A clip or hook assembly for use with a pin-like anchor assembly mounted in the side of a railcar for grasping the anchor assembly. The hook is part of a restraining system used to restrain lading loaded and shipped in the railcar. The hook includes a body port having a central aperture for receiving a magnet assembly which can be positioned against the anchor assembly for securing the hook to the anchor and the railcar sidewall.

Thomson, Stuart (Downers Grove, IL, US)
Poetzel, Roman (Downers Grove, IL, US)
Application Number:
Publication Date:
Filing Date:
Holland LP (Crete, IL, US)
Primary Class:
International Classes:
B60P7/08; B60P7/15; B61D45/00; (IPC1-7): B61D45/00
View Patent Images:

Primary Examiner:
Attorney, Agent or Firm:
Barnes & Thornburg LLP (CH) (Chicago, IL, US)
1. A clip for use in restraining lading and securing a web or strap to a lading carrying vehicle when in use or when in a storage position, comprising: A. a body which defines (1) a hook-like grasping structure at one end of the body to secure the clip to the vehicle; (2) a slot at the other end of the body, opposed to the hook-like grasping structure, and constructed to receive an end of a web; (3) a centrally positioned magnet receiving opening between the ends of the body for receiving a magnet assembly therein, B. a magnet assembly for receipt in said opening and securement to the body; C. whereby the hook-like grasping structure can restrainingly engage said vehicle when in use and the magnet assembly can hold the clip to the vehicle.

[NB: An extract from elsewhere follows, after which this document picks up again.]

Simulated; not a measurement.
{"formula": "Na3Ni3IO8", "space_group": "R-3m", "property": "effective masses", "method": {"name": "r²SCAN+U without spin–orbit coupling or phonons, as the bare bands' conductivity masses, averaged over each edge's carriers at 300 K", "program": "The DFT code and BoltzTraP2 26.3.1"}, "notes": ["A carrier's mass is the harmonic mean over directions.", "The distance to the next band is the least at one k-point, among the states within 0.1 eV of the edge.", "A density-of-states mass is that of one band with both spins which would hold as many carriers.", "The moments are held in their order, which a real crystal may have lost at 300 K. Another order, even of nearly the same energy, can halve or double a heavy mass.", "Values are capped at 50 mₑ. A heavier mass is only rough, and the interpolation's noise can make it far too light.", "These masses can depend strongly on the U, and with the same U two codes differed by a quarter in one of our tests. Real carriers in such a crystal may hop as small polarons, which are left out.", "Coordinates of k are in the reciprocal axes of the conventional cell.", "The remaining notes are on the crystal's structure and ground state.", "In our tests on oxides of divalent Mn or Ni, the gap in r²SCAN with a U was mostly too narrow, by up to 1.8 eV.", "r²SCAN+U can choose the wrong magnetic order, or give one to a crystal that really has none."], "caution": "Some of these results are doubtful; see the notes after them.", "values": {"electron_mass_mₑ": 0.65, "electron_density_of_states_mass_mₑ": 0.41, "effective_density_of_conduction_states_at_300_K_per_cm3": 6.5e+18, "conduction_bottom_at": "Γ", "distance_to_the_next_conduction_band_of_its_spin_eV": 2.07, "distance_to_the_conduction_bottom_of_the_other_spin_eV": 0.1, "hole_mass_mₑ": 5.8, "hole_masses_by_direction_mₑ": {"in the ab plane": 4.0, "along c": "over 50"}, "hole_density_of_states_mass_mₑ": 13, "effective_density_of_valence_states_at_300_K_per_cm3": 1.2e+21, "valence_top_at": "zone-boundary point k = (0, 0, 1.5)", "distance_to_the_next_valence_band_of_its_spin_eV": 0.0, "distance_to_the_valence_top_of_the_other_spin_eV": 0.46}, "structure": {"cell": {"a": 6.113, "c": 16.245}, "sites": [["Na", "9d", 0.5, 0, 0.5], ["Ni", "9e", 0.5, 0, 0], ["I", "3a", 0, 0, 0], ["O", "6c", 0, 0, 0.2705], ["O", "18h", 0.1477, 0.8523, 0.0657]], "relaxed_in": "r²SCAN+U (U = 2.4 eV on Ni)", "starting_structure": "a calculated one from the Alexandria database"}, "ground_state": {"method": "r²SCAN+U", "program": "dft", "energy_above_hull_meV_per_atom": 30, "magnetic_order": "ferromagnetic", "kind_of_order_is_decided_in_this_method": false}, "notes_on_the_results": {"notes": ["The valence band comes within 0.02 eV of its top at Γ too.", "Holes, whose edge lies at the zone-boundary point k = (0, 0, 1.5): 3.99 mₑ in the ab plane and 66 along c, with a harmonic mean of 5.81. Their band comes within 0.02 eV of that edge at Γ, where the gap counts as direct. Their density-of-states mass, that of one band with both spins which would hold as many carriers as all their valleys do, is 13.3 mₑ. Two bands of one spin meet at the edge, to within 5 meV. The other spin's edge lies about 0.46 eV lower.", "The gap of these bands, 1.37 eV, is well under HSE06's, 2.45, but HSE06 can overstate the gaps of such compounds, so either may be the nearer.", "The remaining notes are on the crystal's structure and ground state.", "The magnetic order is undecided, since the lowest states are too close to rank with confidence."], "on_the_method": {"known_error": "We have no test on magnets or on bands as narrow as its holes', whose masses depend strongly on the functional and the U, and whose real carriers often hop as small polarons."}}, "run_times": {"this_property": ["r²SCAN+U single point with band energies, 5 runs (15 atoms, 6×6×6 k-mesh, spin-polarised): from 10 s (bands at 44 k-points) to 72 s (bands at 320 k-points) on 16 vCPUs, summing to 2.9 min.", "r²SCAN+U single point with band energies (15 atoms, 6×6×6 k-mesh, bands at 1 k-point, spin-polarised): 36 s on 4 vCPUs (Intel Xeon).", "BoltzTraP2, band interpolation and Boltzmann transport (15 atoms, 6 bands, 540 irreducible k-points): 7 s on 4 vCPUs (Intel Xeon).", "Together these used 50 vCPU-minutes."]}}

2. A clip as in claim 1 wherein the width of the hook-like grasping structure is smaller than the width of the body and the body tapers from the central portion to the hook-like grasping structure.

3. A clip as in claim 1 and in combination therewith a plurality of pin-like metallic hook-receiving wall restraints each mounted to a vehicle sidewall in opposed positions, and constructed to receive the hook and be grasped by the hook-like grasping structure and the magnet assembly.

4. A clip as in claim 1 wherein the magnet assembly includes a receiver which the magnet is positioned.

5. A clip as in claim 4 wherein the receiver has a cup-like shape, is made of steel and welded to the clip body.

6. A clip as in claim 5 wherein the magnet is fabricated of a ceramic material.

7. A clip as in claim 1 wherein the magnet exhibits a force of about thirty pounds.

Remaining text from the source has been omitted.